Text-critical information styling

sujato · November 10, 2017, 1:38am

In the old SC, we introduced a method of displaying and clarifying text-critical information, mainly by using CSS styling. This must be adapted for the new site. @vimala, @blake, thoughts and opinions please!

Depending how difficult it is we can decide whether this is a requirement for the new site.

Background

In text studies, there are a variety of notations developed for handling the complex kinds of issues encountered when dealing with old manuscripts. These include such things as unclear letters, variants in different manuscripts, changes made by an editor, and so on. In print editions these are typically indicated with conventions like [square brackets], <angles>, and so on. Not only are these unsightly, but they are not very informative.

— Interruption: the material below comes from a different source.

as the step is uphill in free energy even with that H gone as H₂. On Ru(0001) some sorts of reaction weren't searched, and could be faster. On HfO₂ the precursor is taken up by reacting (O–H* + Ru(EtCp)₂ → O–Ru(EtCp)* + EtCpH), at under 10^-10 s⁻¹. On HfO₂ part of that reaction's way has no calculated top, so the rate may be too high. On HfO₂ some sorts of reaction weren't searched, and could be faster. Its calculated uptake is at least tenfold faster on Ru(0001) by all 3 methods. Ru(0001) carries a layer of SiC₅H₁₄N from SiMe₃(NMe₂), held by C–Ru and N–Ru bonds (SiMe₃(NMe₂) → SiC₅H₁₄N* + ½ H₂). Of its reaction on Ru(0001): Its top is no saddle, but a structure with the whole precursor held where its way in between the inhibitors was hardest in the learned potential, so it's rough. The search moved inhibitors by up to 2.6 Å across the face, and the energies include that. No barrier to those moves was calculated, so the layer may block more than this shows. HfO₂ carries a layer of SiC₃H₉ from SiMe₃(NMe₂), held by Si–O bonds, in place of some of the face's H (SiMe₃(NMe₂) + H* → SiC₃H₉* + C₂H₇N). Of its reaction on HfO₂: Its saddle wasn't followed down to the reactants and the products. In DFT its products didn't keep the equation's bonds while they lay together on the surface, so only their energy apart is given.", "r²SCAN+rVV10": 22.3, "rev-vdW-DF2": 23.3, "optB88-vdW": 21.3}, {"member": "amorphous InGaZnO₄ with 6.9 OH per nm²", "note": "By r²SCAN+rVV10, on Ru(0001) the inhibitor stays unless it decomposes, and on InGaZnO₄ it stays. On Ru(0001) H₂ removes a better-held molecule of the layer in about 10^-3 s (C₅H₁₄NSi* + H₂ → SiMe₃(NMe₂) + H*, +0.6 eV), which may only thin it, as it's crowded. What that leaves can differ from the calculated gap. On Ru(0001) no rate is given for the layer's loss by heat. On InGaZnO₄ no rate is given for the layer's loss by H₂. By r²SCAN+rVV10, on Ru(0001) the precursor is taken up by reacting (Ru(EtCp)₂ → C₁₄H₁₇Ru* + H*, by C–H scission), at very roughly 10^-1 s⁻¹. On Ru(0001) the inhibitors move aside by up to 2.6 Å, with no barrier calculated for that, so the layer may block more than this. On Ru(0001) the top is that of squeezing in between the inhibitors, and is no saddle, so the rate is rough. On Ru(0001) that holds only if the H that it loses doesn't return, which is unlikely unless it reacts further, as the step is uphill in free energy even with that H gone as H₂. On Ru(0001) some sorts of reaction weren't searched, and could be faster. On InGaZnO₄ the precursor is taken up by reacting (O–H* + Ru(EtCp)₂ → O–Ru(EtCp)* + EtCpH), at under 10^-10 s⁻¹. On InGaZnO₄ some sorts of reaction weren't searched, and could be faster. Its calculated uptake is at least tenfold faster on Ru(0001) by all 3 methods. Ru(0001) carries a layer of SiC₅H₁₄N from SiMe₃(NMe₂), held by C–Ru and N–Ru bonds (SiMe₃(NMe₂) → SiC₅H₁₄N* + ½ H₂). Of its reaction on Ru(0001): Its top is no saddle, but a structure with the whole precursor held where its way in between the inhibitors was hardest in the learned potential, so it's rough. The search moved inhibitors by up to 2.6 Å across the face, and the energies include that. No barrier to those moves was calculated, so the layer may block more than this shows. InGaZnO₄ carries a layer of SiC₃H₉ from SiMe₃(NMe₂), held by Si–O bonds, in place of some of the face's H (SiMe₃(NMe₂) + H* → SiC₃H₉* + C₂H₇N). Of its binding on InGaZnO₄: The bound precursor comes within 2.8 Å of its periodic image, so its energy includes that contact. Of its reaction on InGaZnO₄: Its top is no saddle, but a structure with its reacting bonds held at their lengths in the clean face's saddle, so it's rough. It lay so high that DFT searched for no saddle, and the products weren't calculated. Other bonds changed too, or an inhibitor was pushed up, and the energies include that.", "r²SCAN+rVV10": 43.5, "rev-vdW-DF2": 43.1, "optB88-vdW": 42.5}, {"member": "amorphous SiO₂ with 4.1 OH per nm²", "note": "By r²SCAN+rVV10, on Ru(0001) the inhibitor stays unless it decomposes, and on SiO₂ it stays. On Ru(0001) H₂ removes a better-held molecule of the layer in about 10^-3 s (C₅H₁₄NSi* + H₂ → SiMe₃(NMe₂) + H*, +0.6 eV), which may only thin it, as it's crowded. What that leaves can differ from the calculated gap. On Ru(0001) no rate is given for the layer's loss by heat. On SiO₂ heat removes a better-held molecule of the layer in very roughly 10^1 s (C₃H₉OSi* + H* → C₃H₁₀OSi, +2.2 eV), but that uses up the acidic H, and so only thins it. What that leaves can differ from the calculated gap. On SiO₂ one more molecule would still lower the free energy, by about 0.3 eV, so a real layer may be denser, and may block better. By r²SCAN+rVV10, on Ru(0001) the precursor is taken up by reacting (Ru(EtCp)₂ → C₁₄H₁₇Ru* + H*, by C–H scission), at very roughly 10^-1 s⁻¹. On Ru(0001) the inhibitors move aside by up to 2.6 Å, with no barrier calculated for that, so the layer may block more than this. On Ru(0001) the top is that of squeezing in between the inhibitors, and is no saddle, so the rate is rough. On Ru(0001) that holds only if the H that it loses doesn't return, which is unlikely unless it reacts further, as the step is uphill in free energy even with that H gone as H₂. On Ru(0001) some sorts of reaction weren't searched, and could be faster. On SiO₂ the precursor is taken up by reacting (O–H* + Ru(EtCp)₂ → O–Ru(EtCp)* + EtCpH), at under 10^-10 s⁻¹. On SiO₂ part of that reaction's way has no calculated top, so the rate may be too high. Its calculated uptake is at least tenfold faster on Ru(0001) by all 3 methods. Ru(0001) carries a layer of SiC₅H₁₄N from SiMe₃(NMe₂), held by C–Ru and N–Ru bonds (SiMe₃(NMe₂) → SiC₅H₁₄N* + ½ H₂). Of its reaction on Ru(0001): Its top is no saddle, but a structure with the whole precursor held where its way in between the inhibitors was hardest in the learned potential, so it's rough. The search moved inhibitors by up to 2.6 Å across the face, and the energies include that. No barrier to those moves was calculated, so the layer may block more than this shows. SiO₂ carries a layer of SiC₃H₉ from SiMe₃(NMe₂), held by Si–O bonds, in place of some of the face's H (SiMe₃(NMe₂) + H* → SiC₃H₉* + C₂H₇N). Of its reaction on SiO₂: Its saddle wasn't followed down to the reactants and the products. Its way in between the inhibitors wasn't followed all the way from the gas, and may have a higher point.", "r²SCAN+rVV10": 36.3, "rev-vdW-DF2": 36.9, "optB88-vdW": 35.2}, {"member": "amorphous Si₃N₄ with 4.3 NH₂ and 4.3 NH per nm²", "note": "By r²SCAN+rVV10, on Ru(0001) the inhibitor stays unless it decomposes, and on Si₃N₄ it reacts too slowly to stay. On Ru(0001) H₂ removes a better-held molecule of the layer in about 10^-3 s (C₅H₁₄NSi* + H₂ → SiMe₃(NMe₂) + H*, +0.6 eV), which may only thin it, as it's crowded. What that leaves can differ from the calculated gap. On Ru(0001) no rate is given for the layer's loss by heat. By r²SCAN+rVV10, on Ru(0001) the precursor is taken up by reacting (Ru(EtCp)₂ → C₁₄H₁₇Ru* + H*, by C–H scission), at very roughly 10^-1 s⁻¹. On Ru(0001) the inhibitors move aside by up to 2.6 Å, with no barrier calculated for that, so the layer may block more than this. On Ru(0001) the top is that of squeezing in between the inhibitors, and is no saddle, so the rate is rough. On Ru(0001) that holds only if the H that it loses doesn't return, which is unlikely unless it reacts further, as the step is uphill in free energy even with that H gone as H₂. On Ru(0001) some sorts of reaction weren't searched, and could be faster. On Si₃N₄ the precursor is taken up by reacting (N–H* + Ru(EtCp)₂ → N–Ru(EtCp)* + EtCpH), at under 10^-10 s⁻¹. On Si₃N₄ part of that reaction's way has no calculated top, so the rate may be too high. On Si₃N₄ that reaction may have an easier way than the one that is given, so the rate may be too low. Its calculated uptake is at least tenfold faster on Ru(0001) by all 3 methods. Ru(0001) carries a layer of SiC₅H₁₄N from SiMe₃(NMe₂), held by C–Ru and N–Ru bonds (SiMe₃(NMe₂) → SiC₅H₁₄N* + ½ H₂). Of its reaction on Ru(0001): Its top is no saddle, but a structure with the whole precursor held where its way in between the inhibitors was hardest in the learned potential, so it's rough. The search moved inhibitors by up to 2.6 Å across the face, and the energies include that. No barrier to those moves was calculated, so the layer may block more than this shows. Of its binding on Si₃N₄: The bound molecule comes within 2.7 Å of its periodic image, so its energy includes that contact. Of its reaction on Si₃N₄: A stretch of its way has no located saddle, and a higher one may lie there. A path with a saddle 0.18 eV lower was passed over, for its poorer product or its other stages.", "r²SCAN+rVV10": 15.2, "rev-vdW-DF2": 14.0, "optB88-vdW": 13.8}, {"member": "amorphous Ta₂O₅ with 4.7 OH per nm²", "note": "By r²SCAN+rVV10, on Ru(0001) the inhibitor stays unless it decomposes, and on Ta₂O₅ it is thinned by heat. On Ru(0001) H₂ removes a better-held molecule of the layer in about 10^-3 s (C₅H₁₄NSi* + H₂ → SiMe₃(NMe₂) + H*, +0.6 eV), which may only thin it, as it's crowded. What that leaves can differ from the calculated gap. On Ru(0001) no rate is given for the layer's loss by heat. On Ta₂O₅ heat removes a better-held molecule of the layer in about 10^-2 s (C₃H₉OSi* + H* → C₃H₁₀OSi, +1.6 eV), but that uses up the acidic H, and so only thins it. What that leaves can differ from the calculated gap. By r²SCAN+rVV10, on Ru(0001) the precursor is taken up by reacting (Ru(EtCp)₂ → C₁₄H₁₇Ru* + H*, by C–H scission), at very roughly 10^-1 s⁻¹. On Ru(0001) the inhibitors move aside by up to 2.6 Å, with no barrier calculated for that, so the layer may block more than this. On Ru(0001) the top is that of squeezing in between the inhibitors, and is no saddle, so the rate is rough. On Ru(0001) that holds only if the H that it loses doesn't return, which is unlikely unless it reacts further, as the step is uphill in free energy even with that H gone as H₂. On Ru(0001) some sorts of reaction weren't searched, and could be faster. On Ta₂O₅ the precursor's uptake isn't known here. Ru(0001) carries a layer of SiC₅H₁₄N from SiMe₃(NMe₂), held by C–Ru and N–Ru bonds (SiMe₃(NMe₂) → SiC₅H₁₄N* + ½ H₂). Of its reaction on Ru(0001): Its top is no saddle, but a structure with the whole precursor held where its way in between the inhibitors was hardest in the learned potential, so it's rough. The search moved inhibitors by up to 2.6 Å across the face, and the energies include that. No barrier to those moves was calculated, so the layer may block more than this shows."}, {"member": "amorphous TiO₂ with 4.1 OH per nm²", "note": "By r²SCAN+rVV10, on Ru(0001) the inhibitor stays unless it decomposes, and on TiO₂ it stays. On Ru(0001) H₂ removes a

In addition, there are cases where one wants to indicate different parts of a text that are not specified in HTML alone, such as “term” and “gloss”.

Starting from the late 1980’s, a loose consortium of academics has developed a specification called TEI (Text Encoding Initiative), which aims to handle such matters with markup. TEI is currently implemented as an XML specification, and many of our sister projects such as CBETA use it. However, TEI is complex, and we have not adopted it. These days, plain old HTML works just fine.

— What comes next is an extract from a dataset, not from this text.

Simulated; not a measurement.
{"material": "amorphous DyLaO₃ on GaN", "family": "amorphous insulators on GaN and silicon carbide", "design": {"channel": "GaN", "host": "La", "guest": "Dy", "share": 0.5, "nitrogen": 0}, "what": "one periodic stack of amorphous DyLaO₃ and GaN(0001), with two interfaces", "formula": "Dy20Ga120La20H18N120O69", "method": "Quenched from the melt with the learned potential PET-MAD, and partly relaxed in r²SCAN (our DFT code) with the channel's inner planes held. The barriers use this stack's line-up, HSE06 edges for the channel, and dielectric-dependent PBE0 edges for the vibrating glass. The channel is two mirrored halves, whose backs are capped with hydrogen and face each other across a gap.", "check_against_measurements": {"summary": "Barriers for holes were compared with 18 photoemission values from three groups, mostly of simple oxides on GaN. A change of insulator within one group's values was 0.63 eV off, against 1.03 eV for predicting no change, but among the metal oxides alone it was hardly better than predicting no change. Barriers for electrons failed the same check (1.6 eV off, no better than no change), and oxynitrides, the interface's own dipole and the other properties are unchecked.", "properties": {"barrier for holes": {"bar": "missed, with an error in a change of 0.63 eV, where 0.5 was allowed and predicting no change gives 1.03", "least_change_taken_as_resolved": "0.65 eV"}}, "failed": {"barrier for electrons": "an error in a change of 1.63 eV, against a bar of 0.50 and 1.60 for predicting no change"}}, "known_limit": "Against 12 measured cases on GaN and SiC, ten of this method's conduction edges were within about 0.8 eV, as often high as low. MgO's was about 3 eV too low, and that of an oxide of Al and Ti 1.5 eV too high. So a change in the barrier for electrons between insulators was no better than predicting none. Where our DFT code holds a lanthanide's 4f shell in the core, it uses pslibrary's PAW files with an added f projector. That projector was set by agreement with VASP, so a repeat in VASP isn't wholly independent.", "caveats": ["The learned potential treated Dy as Y. DFT has Dy with its 4f shell in the core, so the edges leave out any 4f levels.", "By our own rule, a cell is partly crystallised if its cations' strongest Bragg peak is over half a perfect crystal's. Glassy ones have 0.15 to 0.4 of it, and some lie between.", "The hybrid's gaps of these glasses can miss those of real films by about 2 eV either way. Silica's is 9.9 eV against a measured 8.9 (Afanas'ev and Stesmans, 2000), and MgO's barriers on GaN are 2.3 eV for holes and 0.1 for electrons, against a measured 1.2 and 2.8 (Supardan and colleagues, 2019)."], "against_photoemission": "This very pair wasn't compared. In the check's La₂O₃ on GaN, the barrier for holes is 0.97 eV below one group's measured value. This design may miss by another amount.", "quench_ps": 13.8, "partly_crystallised": false, "strongest_bragg_peak_of_the_cations": 0.284, "barriers_ev": {"electrons": 1.708, "holes": 0.418}, "r2scan_gap_at_one_k_point_ev": 1.76, "largest_force_left_ev_angstrom": 0.114, "structure_from_learned_potential": {"lattice_angstrom": [[9.567, 5.524, 0.0], [-9.567, 5.524, 0.0], [0.0, 0.0, 49.005]], "sites_fractional": [["Ga", 0.0086, 0.496, 0.5737], ["Ga", 0.1697, 0.8326, 0.5645], ["Ga", 0.9984, 0.9938, 0.5735], ["Ga", 0.1737, 0.3323, 0.5735], ["Ga", 0.3429, 0.6709, 0.5752], ["Ga", 0.343, 0.1685, 0.5733], ["Ga", 0.5092, 0.5056, 0.576], ["Ga", 0.6696, 0.8353, 0.5725], ["Ga", 0.5025, 0.9999, 0.5741], ["Ga", 0.6672, 0.3355, 0.5628], ["Ga", 0.8384, 0.6633, 0.5723], ["Ga", 0.8336, 0.1712, 0.5736], ["N", 0.1726, 0.6661, 0.5597], ["N", 0.3375, 0.9997, 0.5593], ["N", 0.1704, 0.1619, 0.5608], ["N", 0.3397, 0.5027, 0.5609], ["N", 0.5029, 0.8359, 0.5596], ["N", 0.5019, 0.3389, 0.5579], ["N", 0.6738, 0.6686, 0.5599], ["N", 0.8358, 0.0042, 0.5599], ["N", 0.6653, 0.1661, 0.5588], ["N", 0.8418, 0.4983, 0.559], ["N", 0.0019, 0.8311, 0.5584], ["N", 0.0057, 0.3312, 0.5596], ["Ga", 0.1681, 0.6644, 0.5191], ["Ga", 0.3363, 0.0023, 0.5189], ["Ga", 0.1667, 0.1661, 0.5204], ["Ga", 0.3345, 0.5005, 0.5207], ["Ga", 0.5, 0.833, 0.52], ["Ga", 0.4976, 0.3348, 0.5184], ["Ga", 0.6664, 0.6664, 0.5201], ["Ga", 0.8333, 0.0004, 0.5201], ["Ga", 0.6668, 0.1638, 0.5186], ["Ga", 0.837, 0.5024, 0.5185], ["Ga", 0.9985, 0.8337, 0.5185], ["Ga", 0.0009, 0.3324, 0.52], ["N", 0.0, 0.5, 0.5065], ["N", 0.1667, 0.8333, 0.5065], ["N", 0.0, 0.0, 0.5065], ["N", 0.1667, 0.3333, 0.5065], ["N", 0.3333, 0.6667, 0.5065], ["N", 0.3333, 0.1667, 0.5065], ["N", 0.5, 0.5, 0.5065], ["N", 0.6667, 0.8333, 0.5065], ["N", 0.5, 0.0, 0.5065], ["N", 0.6667, 0.3333, 0.5065], ["N", 0.8333, 0.6667, 0.5065], ["N", 0.8333, 0.1667, 0.5065], ["Ga", 0.0, 0.5, 0.4665], ["Ga", 0.1667, 0.8333, 0.4665], ["Ga", 0.0, 0.0, 0.4665], ["Ga", 0.1667, 0.3333, 0.4665], ["Ga", 0.3333, 0.6667, 0.4665], ["Ga", 0.3333, 0.1667, 0.4665], ["Ga", 0.5, 0.5, 0.4665], ["Ga", 0.6667, 0.8333, 0.4665], ["Ga", 0.5, 0.0, 0.4665], ["Ga", 0.6667, 0.3333, 0.4665], ["Ga", 0.8333, 0.6667, 0.4665], ["Ga", 0.8333, 0.1667, 0.4665], ["N", 0.1667, 0.6667, 0.4535], ["N", 0.3333, 1.0, 0.4535], ["N", 0.1667, 0.1667, 0.4535], ["N", 0.3333, 0.5, 0.4535], ["N", 0.5, 0.8333, 0.4535], ["N", 0.5, 0.3333, 0.4535], ["N", 0.6667, 0.6667, 0.4535], ["N", 0.8333, 1.0, 0.4535], ["N", 0.6667, 0.1667, 0.4535], ["N", 0.8333, 0.5, 0.4535], ["N", 0.0, 0.8333, 0.4535], ["N", 1.0, 0.3333, 0.4535], ["Ga", 0.1667, 0.6667, 0.4135], ["Ga", 0.3333, 1.0, 0.4135], ["Ga", 0.1667, 0.1667, 0.4135], ["Ga", 0.3333, 0.5, 0.4135], ["Ga", 0.5, 0.8333, 0.4135], ["Ga", 0.5, 0.3333, 0.4135], ["Ga", 0.6667, 0.6667, 0.4135], ["Ga", 0.8333, 1.0, 0.4135], ["Ga", 0.6667, 0.1667, 0.4135], ["Ga", 0.8333, 0.5, 0.4135], ["Ga", 0.0, 0.8333, 0.4135], ["Ga", 1.0, 0.3333, 0.4135], ["N", 0.0, 0.5, 0.4005], ["N", 0.1667, 0.8333, 0.4005], ["N", 0.0, 0.0, 0.4005], ["N", 0.1667, 0.3333, 0.4005], ["N", 0.3333, 0.6667, 0.4005], ["N", 0.3333, 0.1667, 0.4005], ["N", 0.5, 0.5, 0.4005], ["N", 0.6667, 0.8333, 0.4005], ["N", 0.5, 0.0, 0.4005], ["N", 0.6667, 0.3333, 0.4005], ["N", 0.8333, 0.6667, 0.4005], ["N", 0.8333, 0.1667, 0.4005], ["Ga", 0.0, 0.5, 0.3606], ["Ga", 0.1667, 0.8333, 0.3606], ["Ga", 0.0, 0.0, 0.3606], ["Ga", 0.1667, 0.3333, 0.3606], ["Ga", 0.3333, 0.6667, 0.3606], ["Ga", 0.3333, 0.1667, 0.3606], ["Ga", 0.5, 0.5, 0.3606], ["Ga",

Still, where possible we adopt the naming and markup conventions of TEI.

The Job

Over time, our text-critical system has become somewhat over-complicated, and it’s not always implemented consistently. (This is, incidentally, a problem that has bedeviled TEI and prevented its wider adoption.) We should try to simplify it where possible and ensure it is correctly implemented on the new site. Because it is somewhat complex, we should not make it a requirement for the launch of the new site, but an enhancement.

Resources

Most of the relevant styles are in common.scss. This also gives explanations for the various classes.

Notes

I have not made a detailed study, but here are some corrections that are required.

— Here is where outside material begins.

19.36], [5.583, 20.593, 19.36], [7.342, 25.165, 19.36], [3.823, 29.736, 19.36], [5.583, 27.45, 19.36], [7.342, 32.022, 19.36], [3.823, 36.594, 19.36], [5.583, 34.308, 19.36], [7.342, 38.88, 19.36], [3.823, 43.451, 19.36], [5.583, 41.166, 19.36], [7.342, 45.737, 19.36], [6.463, 22.879, 19.36], [2.943, 20.593, 19.36], [4.703, 25.165, 19.36], [6.463, 29.736, 19.36], [2.943, 27.45, 19.36], [4.703, 32.022, 19.36], [6.463, 36.594, 19.36], [2.943, 34.308, 19.36], [4.703, 38.88, 19.36], [6.463, 43.451, 19.36], [2.943, 41.166, 19.36], [4.703, 45.737, 19.36], [5.583, 24.022, 21.38], [7.342, 21.736, 21.38], [3.823, 26.308, 21.38], [5.583, 30.879, 21.38], [7.342, 28.593, 21.38], [3.823, 33.165, 21.38], [5.583, 37.737, 21.38], [7.342, 35.451, 21.38], [3.823, 40.023, 21.38], [5.583, 44.594, 21.38], [7.342, 42.308, 21.38], [3.823, 46.88, 21.38], [4.703, 21.736, 21.38], [6.463, 46.88, 21.38], [2.943, 24.022, 21.38], [4.703, 28.593, 21.38], [6.463, 26.308, 21.38], [2.943, 30.879, 21.38], [4.703, 35.451, 21.38], [6.463, 33.165, 21.38], [2.943, 37.737, 21.38], [4.703, 42.308, 21.38], [6.463, 40.023, 21.38], [2.943, 44.594, 21.38]]}, "notes_on_the_results": {"warnings": ["The ceramic's top, from which the height is taken, is at its highest N, and 0.26 Å above the bare face's. Of the atoms in its outer 1 Å, 12 of 12 N have risen by 0.12 to 0.26 Å and 1 of 18 Ta has sunk by 0.13 Å. The rest have kept their heights within 0.1 Å."]}, "run_times": ["search of a film's placings with PET-MAD (204 atoms): 180 s on 16 vCPUs (AMD EPYC).", "r²SCAN+rVV10 relaxation of a slab, 5 runs (96 to 204 atoms): 78 to 997 s each on 16 vCPUs (AMD EPYC, Intel Xeon)."]}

There’s a confusion in the application of .add and .pe. .pe is used to indicate an abbreviation, and tell the reader where to read the full version. It is used in this way in en/ds. In en/vb and (I think) Vinaya trans., .add is used for the same thing. We should use pe for this, and reserve .add for text actually added.
Note the markup and CSS for choice/corr/sic. This applies a CSS popup in the old version. We should probably make this consistent with our “var” markup.
The markup for .lem and .rdg duplicates the normal .var. In fact .lem and .rdg are the standard terms in TEI for “main” reading and “variant” reading. We should replace all instances of lem/rdg with .var.

Styles

Here is a rough guide to the style transformation, mostly dealing with the colors. It also gives an example of a text where the markup is used.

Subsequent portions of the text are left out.